Clearly $\rho[\mathrm{A}, \mathrm{B}]=3$ and $\rho(\mathrm{A})=3$
$\therefore \rho(\mathrm{A})=\rho[\mathrm{A}, \mathrm{B}]=3=$ number of unknowns
$\therefore$ The given system of equations is consistent and has a unique solution. i.e., trivial solution
$\therefore \mathrm{x}=0, \mathrm{y}=0$ and $\mathrm{z}=0$
Note: Since $\rho(\mathrm{A})=3,|\mathrm{~A}| \neq 0$ i.e. $\mathrm{A}$ is non-singular;
$\therefore$ The given system has only trivial solution $\mathrm{x}=0, \mathrm{y}=0, \mathrm{z}=0$
Question 2.
For what value of $\mathrm{n}$ the equations.
$
\begin{aligned}
& x+y+3 z=0 \\
& 4 x+3 y+\mu z=0 \\
& 2 x+y+2 z=0 \text { have a }
\end{aligned}
$
(i) trivial solution,
(ii) non-trivial solution.
Solution:
The system of equations can be written as $A X=B$
$
\left[\begin{array}{lll}
1 & 1 & 3 \\
4 & 3 & \mu \\
2 & 1 & 2
\end{array}\right]\left[\begin{array}{l}
x \\
y \\
z
\end{array}\right]=\left[\begin{array}{l}
0 \\
0 \\
0
\end{array}\right]
$

$
\begin{aligned}
& \sim\left[\begin{array}{cccc}
1 & 1 & 3 & 0 \\
0 & -1 & \mu-12 & 0 \\
0 & 0 & 8-\mu & 0
\end{array}\right] R_3 \rightarrow R_3-R_2 \\
&
\end{aligned}
$
Case (i): If $\mu \neq 8$ then $8-\mu \neq 0$ and hence there are three non-zero rows.

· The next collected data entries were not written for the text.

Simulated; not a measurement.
{"formula": "SrY2O4", "space_group": "Cmcm", "property": "point defect", "of": {"defect": "Sr on Y's site"}, "method": {"name": "r²SCAN supercell at one k-point, searched from several starting structures in PBEsol, corrected for its size, and set against HSE06's band edges", "program": "VASP 6.6.1, with our DFT code for the band edges and the permittivity, and pydefect 0.10.1 for the correction", "known_error": "This sort of defect wasn't checked systematically, but donors' levels deeper than 0.1 eV were 0.4 eV from measured ones on average, and anion vacancies' 0.6 eV, and localised holes were up to 0.8 eV too deep; formation energies were 0.5 eV off for Schottky and Frenkel pairs, nearly all in halides, and a like calculation of neutral oxygen vacancies was 0.8 eV off."}, "notes": ["Charges from +3 to −1 were calculated, in a supercell of 70 atoms whose images lie 10.1 Å apart. There, at one mean-value k-point, away from Γ, VASP relaxed 15 defect structures with PBEsol, and then, with r²SCAN, the best at each charge that the defect held. A relaxation stops, often at its first step in the second functional, once it is predicted to gain under 4 meV more in the first or 8 meV in the second, and that gain is counted. One that runs out of steps may have up to 50 meV left. The size correction (after Kumagai and Oba) uses a static permittivity of 16.2 to 19.2 by axis.", "The remaining notes are on the crystal's structure and ground state.", "The gap in r²SCAN is typically 20 to 30% too narrow, by our tests."], "caution": "Some of these results are doubtful; see the notes after them.", "values": {"host_band_gap_eV": 4.7, "stable_charges": [0, -1], "further_charges_may_be_stable": true, "transition_levels": [{"charges": "0/-1", "above_valence_band_eV": 1.07, "below_conduction_band_eV": 3.62, "kind": "hole localised at the defect"}], "formation_energy_with_fermi_level_at_valence_band_top_eV": {"+1": 1.88, "0": 1.47, "-1": 2.55}, "formation_energy_with_fermi_level_in_mid_gap_eV": 0.2, "growth_for_these_energies": {"favours_the_defect": "most", "chemical_potentials_from_elements_at_0_K_eV": {"Sr": -4.85, "Y": -8.03}, "in_equilibrium_with": ["the phases into which the crystal would decompose, in its place", "O₂ gas at 1000 K and 1 bar", "solid SrO from the Materials Project", "solid Y₂O₃ from the Materials Project"]}, "opposite_growth": {"chemical_potentials_from_elements_at_0_K_eV": {"Sr": 0.0, "Y": -0.75}, "in_equilibrium_with": ["the phases into which the crystal would decompose, in its place", "elemental Sr", "solid SrO from the Materials Project", "solid Y₂O₃ from the Materials Project"], "adds_to_formation_energy_eV": 2.43}, "unpaired_electrons": {"0": 1, "-1": 0}, "capture_of_a_carrier": {"charge_before": 0, "captures": "electron", "zero_phonon_line_eV": 3.62, "relaxation_energy_eV": 1.0, "mean_phonon_energy_meV": 46, "huang_rhys_factor": 21.4, "classical_barrier_to_nonradiative_capture_eV": 1.73, "emission_peak_if_radiative_eV": 2.63, "emission_width_at_300_K_eV": 0.6}}, "structure": {"cell": {"a": 3.363, "b": 11.15, "c": 11.096}, "sites": [["Sr", "4c", 0, 0.1128, 0.25], ["Y", "8f", 0, 0.3669, 0.0727], ["O", "4a", 0, 0, 0], ["O", "4c", 0, 0.4545, 0.25], ["O", "8f", 0, 0.2645, 0.6087]], "relaxed_in": "r²SCAN", "starting_structure": "a calculated one from the Alexandria database"}, "ground_state": {"method": "r²SCAN", "program": "our DFT code", "energy_above_hull_meV_per_atom": 32, "magnetic_order": "none"}, "notes_on_the_results": {"notes": ["Aligned by the mean electrostatic potential, HSE06's valence-band top lies 0.76 eV below r²SCAN's, and its conduction-band bottom 0.26 eV above r²SCAN's, whose gap is 3.68 eV with the supercell's settings. Unless it is said below, a deep level stays put while those edges move, so its depth changes by that edge's shift.", "At the level (0/−1) the hole is localised on a single O (one with 3 Sr and 2 Y neighbours). Its energy is taken from the orbital that it empties, in the distorted cell with that orbital filled, since r²SCAN would spread it out, and moves with the valence-band top from r²SCAN to HSE06. It isn't known whether the defect can turn positive, since no starting structure put a second hole into the first one's distortion.", "At a charge of −1, it has 6 O at 2.36 to 2.53 Å, where Y had 6 O at 2.20 to 2.38 Å. At a charge of 0 the defect has the localised hole. 72% of its orbital is on one O, with 7% on another O nearby. The first O's 2 bonds to Y, of 2.22 Å, lengthen by 0.17 Å, and its 3 bonds to Sr, of 2.50 to 2.68 Å, lengthen by between 0.00 and 0.10 Å.", "At a charge of +1 it or the atoms near it can rearrange, but the best such structure that was found misses being stable by 0.41 eV where it comes nearest: it has 6 O at 2.34 to 2.50 Å, where Y had 6 O at 2.20 to 2.38 Å, and lies 0.3 Å off the site, and one O atom has moved 1.3 Å off its site, and two O have formed a bond of 1.52 Å.", "These energies put the crystal 22 meV per atom above its competing phases of other formulas, which is within the functional's error, so it is taken as level with them, which narrows the chemical potentials' range or fixes them.", "At a charge of 0 the defect can capture an electron from the conduction-band bottom, which frees 3.62 eV. The atoms then move, by 2.2 amu^½ Å in mass-weighted distance, and give 1.00 eV to phonons, so the emission peaks at 2.63 eV. Of that relaxation, 0.37 eV is the correction for the cell's size, mostly for the ions' polarisation beyond it. The motion and its forces are only those within the cell. By the forces that set off that motion, the phonons' mean energy is 46 meV, and so the Huang–Rhys factor is 21. That makes the band 0.51 eV wide at half its height in the cold, and 0.60 eV at 300 K. The two states' parabolas cross 1.7 eV up, which is the classical barrier to capture without light. Any error in HSE06's gap passes into these energies. Stiff modes rule the phonons' mean energy, so the Huang–Rhys factor is a lower bound. In our tests in GaN, this method's emission peaks were 0.15 to 0.9 eV too low.", "At a charge of +2, r²SCAN's own state would be stable. It is left out, since this method can't put a further hole's energy on the same footing as the trapped first one's, so the defect may well turn positive.", "These further numbers aren't settled. A state at a charge of +2 isn't counted, since this method can't put a further, loosely held hole on the same footing as the trapped first one. If it is counted, then by r²SCAN's own states, at +2, +1, 0 and −1, without the trapped one, (+2/0) lies 0.23 eV above the valence-band top.", "By this method a hole also traps itself in the perfect crystal, by 0.62 eV, so no more than the rest of its depth binds it to the defect.", "O₂ is taken as no richer than at 1000 K and 1 bar, and all else is at 0 K. With the Fermi level less than 2.15 eV below the conduction-band bottom its energy is below zero, so it would form until it had pushed the Fermi level back.", "Only the nearest neighbours are listed, so longer bonds may be left out. HSE06 often makes so wide a gap too narrow, by a few tenths of an eV or, in the widest, by over 2 eV, so levels may lie further from one edge or both than is given, and one just inside the true gap may be missed. The edges' error also passes into the formation energies of charged states, and of those with a shallow or localised carrier.", "The remaining notes are on the crystal's structure and ground state.", "The crystal lies 32 meV per atom above another structure of this formula, a measured one (COD 2002282) in space group Pnma."]}, "run_times": {"this_property": ["Our DFT code, r²SCAN single point (14 atoms, 48 k-points): 9 s on 4 vCPUs (AMD EPYC).", "Our DFT code, HSE06 single point with band energies (14 atoms, 24 k-points, bands at 1 k-point): 30 s on 16 vCPUs (AMD EPYC).", "Our DFT code, r²SCAN single point with band energies (14 atoms, 96 k-points, bands at 4 k-points): 13 s on 4 vCPUs (AMD EPYC).", "Our DFT code, r²SCAN DFPT Γ-point phonons, permittivity and Born charges with their ground state (14 atoms, 48 k-points, further k-points of its own for the field's response): 28 s on 16 vCPUs (AMD EPYC).", "pydefect, finite-size charge corrections, 23 runs: 2 to 3 s each on 4 vCPUs, summing to 60 s.", "Its runs, timed or not, include those on the perfect crystal, and any on an element, but not those behind its hull of competing phases."]}}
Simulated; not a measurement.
{"material": "P-4m2 AlGaAs₂(001) [zincblende (100)] on P4₂/mnm TiO₂(100)", "family": "junctions of semiconductors and insulators", "design": {"substrate": "TiO2", "film": "AlGaAs2", "fit": 1}, "method": "One abrupt interface between two stoichiometric slabs in vacuum, at 0 K, with the film strained to the substrate. Indices are on the axes of each space group's standard setting. Each crystal was relaxed beforehand in r²SCAN+rVV10 in VASP. The learned potential PET-MAD ranked its faces and endings, and with D3 chose the arrangement, and but for magnetic metals and some other magnets set the film's thinning and inner displacements and each slab's far face, which DFT holds as they are. r²SCAN+rVV10 in our DFT code (PAW, 480 eV, dipole correction) relaxed up to 6 Å on each side of the interface, and the same atoms of each slab alone, for up to three pairs of endings. The values are those of the pair with the highest work of separation less the cost of its two cuts, which is the potential's less what the bare slabs gain in DFT. Band edges are those of the unstrained bulk crystals in HSE06, plus any spin–orbit shift from r²SCAN in VASP, lined up by the atoms' potentials in each slab's middle, and followed to the interface along any field there.", "check_against_measurements": {"summary": "The valence offsets were compared with published measurements on 103 pairs, whatever face was measured, and the conduction offsets on 40, many of them derived from measured gaps. They were 0.91 and 0.93 eV off (root mean square). Half of the valence offsets were within 0.38 eV, but 19 missed by over 1 eV, and the worst by 3.9 eV. Sorted afterwards, those with a face that is said to be made neutral by a partly filled plane, or with a warning of a field, did no better than predicting no change, and those with a gap of over 6 eV were about 1.2 eV off. The work and the dipole are unchecked. About a fifth of the library was added after this comparison: most of 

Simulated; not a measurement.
{"material": "amorphous Si₅₉B₂₇Li₈P₆ oxide", "family": "silicate glasses and oxynitrides", "design": {"base": "Si", "second": "Li", "second_percent": 8, "third": "B", "third_percent": 27, "fourth": "P", "fourth_percent": 6, "nitrogen": 0}, "nominal_atomic_percent": {"B": 9.73, "Li": 2.88, "O": 63.96, "P": 2.16, "Si": 21.26}, "method": "One cell of this glass, which learned potentials quenched from the melt and DFT then relaxed. One cell's values scatter about the glass's. Springs kept the hot anions from pairing. So fast a quench leaves more disorder than a real glass has, and the composition may really crystallise or unmix. VASP then calculated the cells in r²SCAN+rVV10 at one k-point, without spin. A cell counts as relaxed if no force is over 0.15 eV/Å. A learned potential proposes how the ions follow a strain or a field, and directions in which it slides are pinned. That can leave one cell's modulus a fifth too high. The moduli are Voigt's averages, an upper bound. Neighbours are counted within 1.32 times the cation's usual distance to its three nearest anions, and their means are over the cations. The mean bond length averages each kind of bond's median. The formation energy is from the elements' crystals and molecules, whose runs had their own cutoff and k-meshes, with no correction. The electrons' responses are plain r²SCAN's. The spectrum is of independent electrons on a finer mesh, with the empty bands raised by HSE06's shift. Tauc's line is fitted where α is 30,000 to 200,000 per cm, and no gap is given where it ends well below the cells' lowest transitions. The index is at 633 nm, from ε∞ in a finite field, with that spectrum's dispersion.", "check_against_measurements": {"summary": "Against measurements on dense films and bulk glasses of oxides and oxynitrides, this method's mean error, and its root-mean-square error in a change, were: density 1% low and 5% (45 cases); Young's modulus 18% low and 21% (29 cases); index 1% high and 3% (34 cases); dielectric constant κ 3% low and 37% (76 cases); Tauc gap 13% low and 23% (31 cases, and 1 with no value). Over amorphous materials of all sorts, they were 1% high and 2% for 50 bond lengths, and 1% high and 13% for 53 coordination numbers. No formation energy or thermal conductivity was compared.", "properties": {"density": {"bar": "met", "least_change_taken_as_resolved": "12%"}, "Young's modulus": {"bar": "missed, with an error in a change of 21% (23% among films), against a bar of 11% and 64% for predicting no change", "least_change_taken_as_resolved": "26%"}, "refractive index": {"bar": "missed, with an error in a change of 4.1% among films, against a bar of 3.5% and 19% for predicting no change", "least_change_taken_as_resolved": "7%"}, "dielectric constant κ": {"bar": "missed, with an error in a change of 37% (45% among films), against a bar of 15% and 90% for predicting no change", "least_change_taken_as_resolved": "57%"}, "Tauc gap": {"bar": "missed, with an error in a change of 23%, against a bar of 9% and 39% for predicting no change", "least_change_taken_as_resolved": "26%"}, "mean bond length": {"bar": "missed, with an error in a change of 2.7% among films, against a bar of 2% and 22% for predicting no change", "least_change_taken_as_resolved": "4%"}, "mean coordination number": {"bar": "missed, with an error in a change of 13% (15% among films), against a bar of 10% and 69% for predicting no change", "least_change_taken_as_resolved": "17%"}}}, "atoms_in_the_cell": {"B": 10, "Li": 4, "O": 64, "P": 2, "Si": 21}, "density_g_per_cm3": 2.288, "youngs_modulus_gpa": 55.064, "mean_coordination": 3.649, "mean_bond_length_angstrom": 1.59, "formation_energy_ev_per_atom": -2.797, "static_dielectric_constant": 4.52, "refractive_index": 1.505, "tauc_gap_ev": 7.631, "bulk_modulus_gpa": 29.159, "shear_modulus_gpa": 23.229, "electronic_dielectric_constant": 2.239, "hse06_gap_between_levels_at_gamma_ev": 5.555, "failures": [], "structure_from_the_learned_potential": {"cubic_cell_side_angstrom": 10.955, "positions_angstrom": {"B": [[4.205, 1.099, 5.076], [1.021, 0.219, 7.515], [6.566, 9.505, 6.855], [10.144, 0.417, 3.523], [1.634, 7.661, 5.651], [5.395, 9.969, 4.735], [3.191, 2.428, 1.685], [9.56, 6.964, 6.525], [1.22, 1.131, 2.464], [1.108, 2.66, 8.162]], "Li": [[1.495, 3.263, 0.103], [7.017, 2.724, 5.025], [1.689, 2.721, 5.492], [8.983, 4.674, 3.854]], "O": [[3.466, 8.555, 8.788], [1.856, 2.267, 1.983], [3.711, 6.186, 7.605], [4.465, 4.577, 9.648], [5.355, 1.653, 5.743], [6.721, 1.576, 2.534], [9.683, 8.254, 6.088], [0.29, 6.094, 3.286], [8.527, 2.93, 3.935], [1.825, 10.629, 8.475], [5.106, 5.979, 3.434], [3.011, 1.555, 5.184], [9.17, 0.745, 2.623], [8.363, 6.453, 6.901], [6.746, 7.851, 1.709], [2.629, 6.027, 2.676], [7.487, 10.519, 7.009], [6.063, 3.989, 0.759], [0.969, 3.86, 7.357], [5.698, 1.48, 0.062], [6.182, 5.726, 8.033], [3.424, 3.518, 0.861], [7.997, 5.664, 0.585], [0.878, 8.346, 1.97], [0.945, 1.556, 7.304], [10.401, 9.81, 0.343], [2.138, 6.524, 5.042], [4.382, 5.972, 0.853], [10.544, 5.286, 9.183], [8.49, 3.075, 1.266], [1.986, 9.328, 10.768], [0.334, 6.178, 0.576], [1.879, 6.537, 9.375], [7.623, 5.894, 3.721], [0.979, 8.579, 4.905], [1.278, 2.66, 9.444], [6.108, 9.176, 3.87], [4.123, 1.567, 2.116], [6.066, 4.263, 4.925], [0.354, 1.186, 3.507], [9.995, 10.303, 4.368], [6.088, 6.703, 5.556], [7.829, 3.713, 9.735], [1.404, 10.933, 1.767], [10.649, 7.882, 9.537], [4.246, 8.176, 2.26], [6.931, 2.938, 7.286], [4.589, 10.939, 4.281], [8.572, 1.449, 8.601], [1.665, 4.205, 4.22], [9.323, 3.77, 7.514], [8.358, 8.153, 10.737], [9.174, 9.933, 8.975], [1.805, 7.837, 6.977], [4.022, 10.745, 10.017], [10.602, 6.047, 6.621], [5.606, 10.324, 1.543], [6.694, 8.332, 7.555], [5.486, 9.686, 6.069], [6.678, 10.667, 9.438], [4.448, 3.752, 7.218], [0.223, 10.367, 6.744], [5.045, 1.518, 8.413], [9.377, 7.332, 2.034]], "P": [[1.695, 5.618, 3.854], [6.312, 5.623, 4.396]], "Si": [[8.169, 2.997, 8.323], [0.371, 6.473, 9.925], [4.134, 6.573, 2.315], [4.618, 4.483, 0.276], [2.71, 7.269, 8.195], [8.07, 7.205, 1.069], [7.628, 4.097, 0.34], [5.359, 0.613, 9.698], [8.264, 2.126, 2.61], [9.617, 8.962, 10.153], [6.797, 6.817, 7.016], [5.706, 8.926, 2.326], [7.989, 10.904, 8.509], [10.604, 4.741, 7.647], [0.931, 9.631, 0.978], [2.804, 9.858, 9.483], [10.691, 9.43, 5.549], [4.707, 5.047, 8.127], [5.386, 2.445, 7.138], [5.558, 0.99, 1.607], [10.942, 7.009, 1.941]]}}, "structure_relaxed_by_dft": {"cubic_cell_side_angstrom": 10.956, "positions_angstrom": {"B": [[4.188, 1.091, 5.065], [1.034, 0.219, 7.513], [6.567, 9.495, 6.86], [10.133, 0.424, 3.537], [1.615, 7.653, 5.657], [5.401, 9.966, 4.731], [3.191, 2.425, 1.686], [9.555, 6.969, 6.531], [1.218, 1.131, 2.486], [1.129, 2.665, 8.163]], "Li": [[1.488, 3.24, 0.128], [6.993, 2.714, 5.002], [1.68, 2.728, 5.5], [8.996, 4.686, 3.91]], "O": [[3.469, 8.549, 8.789], [1.856, 2.267, 1.993], [3.713, 6.188, 7.597], [4.441, 4.575, 9.647], [5.343, 1.648, 5.74], [6.715, 1.596, 2.536], [9.675, 8.261, 6.103], [0.291, 6.097, 3.283], [8.532, 2.931, 3.943], [1.842, 10.63, 8.47], [5.123, 6.008, 3.433], [2.992, 1.548, 5.164], [9.168, 0.756, 2.624], [8.361, 6.456, 6.924], [6.742, 7.849, 1.695], [2.637, 6.015, 2.699], [7.505, 10.5, 7.006], [6.057, 3.995, 0.742], [0.982, 3.871, 7.357], [5.711, 1.482, 0.058], [6.177, 5.717, 8.052], [3.423, 3.517, 0.863], [7.999, 5.668, 0.573], [0.892, 8.34, 1.967], [0.968, 1.564, 7.297], [10.408, 9.808, 0.35], [2.114, 6.512, 5.046], [4.372, 5.975, 0.857], [10.541, 5.295, 9.173], [8.482, 3.081, 1.262], [1.997, 9.348, 10.773], [0.327, 6.17, 0.578], [1.888, 6.525, 9.381], [7.622, 5.891, 3.736], [0.965, 8.577, 4.908], [1.291, 2.665, 9.448], [6.111, 9.167, 3.865], [4.122, 1.556, 2.1], [6.043, 4.265, 4.91], [0.348, 1.189, 3.525], [9.982, 10.312, 4.382], [6.09, 6.688, 5.569], [7.829, 3.715, 9.724], [1.39, 10.934, 1.788], [10.673, 7.889, 9.54], [4.237, 8.186, 2.263], [6.935, 2.951, 7.27], [4.587, 10.935, 4.274], [8.574, 1.453, 8.584], [1.634, 4.2, 4.218], [9.334, 3.767, 7.503], [8.37, 8.151, 10.72], [9.197, 9.943, 8.972], [1.79, 7.824, 6.985], [4.042, 10.741, 10.003], [10.596, 6.043, 6.607], [5.625, 10.326, 1.539], [6.672, 8.325, 7.568], [5.493, 9.693, 6.067], [6.697, 10.67, 9.435], [4.445, 3.75, 7.215], [0.227, 10.369, 6.75], [5.069, 1.522, 8.41], [9.375, 7.341, 2.028]], "P": [[1.684, 5.611, 3.859], [6.308, 5.626, 4.399]], "Si": [[8.173, 3.002, 8.311], [0.377, 6.47, 9.927], [4.129, 6.581, 2.321], [4.606, 4.489, 0.273], [2.708, 7.265, 8.194], [8.071, 7.211, 1.056], [7.625, 4.103, 0.33], [5.376, 0.613, 9.694], [8.263, 2.135, 2.61], [9.633, 8.967, 10.15], [6.794, 6.808, 7.034], [5.707, 8.923, 2.32], [8.007, 10.902, 8.5], [10.612, 4.745, 7.64], [0.939, 9.634, 0.984], [2.814, 9.858, 9.481], [10.682, 9.435, 5.557], [4.698, 5.045, 8.129], [5.389, 2.449, 7.13], [5.563, 0.989, 1.604], [10.94, 7.013, 1.94]]}}, "run_times": ["melt and quench on the learned potential PET-MAD-S 1.6 (with VASP's single points, to correct its pressure), 6 runs (97 to 103 atoms): 4,780 to 5,720 s each on 4 vCPUs (AMD EPYC).", "r²SCAN+rVV10 relaxation in VASP, 6 runs (97 to 103 atoms): 195 to 498 s each on 16 vCPUs (AMD EPYC, Intel Xeon).", "r²SCAN response to a field in VASP, 4 runs (97 to 101 atoms): 588 to 1,085 s each on 16 vCPUs (AMD EPYC, Intel Xeon).", "r²SCAN+rVV10 force constants in VASP, 4 runs (97 to 101 atoms): 259 to 683 s each on 16 vCPUs (AMD EPYC, Intel Xeon).", "r²SCAN+rVV10 elastic constants in VASP, 6 runs (97 to 103 atoms): 520 to 1,804 s each on 16 vCPUs (AMD EPYC, Intel Xeon).", "HSE06 levels in VASP, 4 runs (97 to 101 atoms): 68 to 104 s each on 16 vCPUs (AMD EPYC, Intel Xeon).", "r²SCAN optical spectrum in VASP, 4 runs (97 to 101 atoms): 323 to 557 s each on 16 vCPUs (AMD EPYC, Intel Xeon).", "r²SCAN response to a field in VASP (again, by damped steps, as the Born charges had missed their sum rule), 2 runs (98 atoms): 566 to 1,040 s each on 16 vCPUs (AMD EPYC, Intel Xeon)."]}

$\therefore \rho[\mathrm{A}]=\rho[\mathrm{A}, \mathrm{B}]=3=$ the number of unknowns.
$\therefore$ The system has the trivial solution $\mathrm{x}=0, \mathrm{y}=0, \mathrm{z}=0$
Case (ii): If $\mu=8$ then.
$\rho[\mathrm{A}, \mathrm{B}]=2$ and $\rho(\mathrm{A})=2$
$\therefore \rho(\mathrm{A})=\rho[\mathrm{A}, \mathrm{B}]=2<$ number of unknowns.
The given system is equivalent to
$
\begin{aligned}
& \mathrm{x}+\mathrm{y}+3 \mathrm{z}=0 ; \mathrm{y}+4 \mathrm{z}=0 \\
& \therefore \mathrm{y}=-4 \mathrm{z} ; \mathrm{x}=\mathrm{z}
\end{aligned}
$
Taking $\mathrm{z}=\mathrm{k}$, we get $\mathrm{x}=\mathrm{k}, \mathrm{y}=-4 \mathrm{k}, \mathrm{z}=\mathrm{k}[\mathrm{k} \in \mathrm{R}-\{0\}]$ which are non-trivial solutions.
Thus the system is consistent and has infinitely many non-trivial solutions.
Note: In case (ii) the system also has trivial solution. For only non-trivial solutions we removed $k=0$.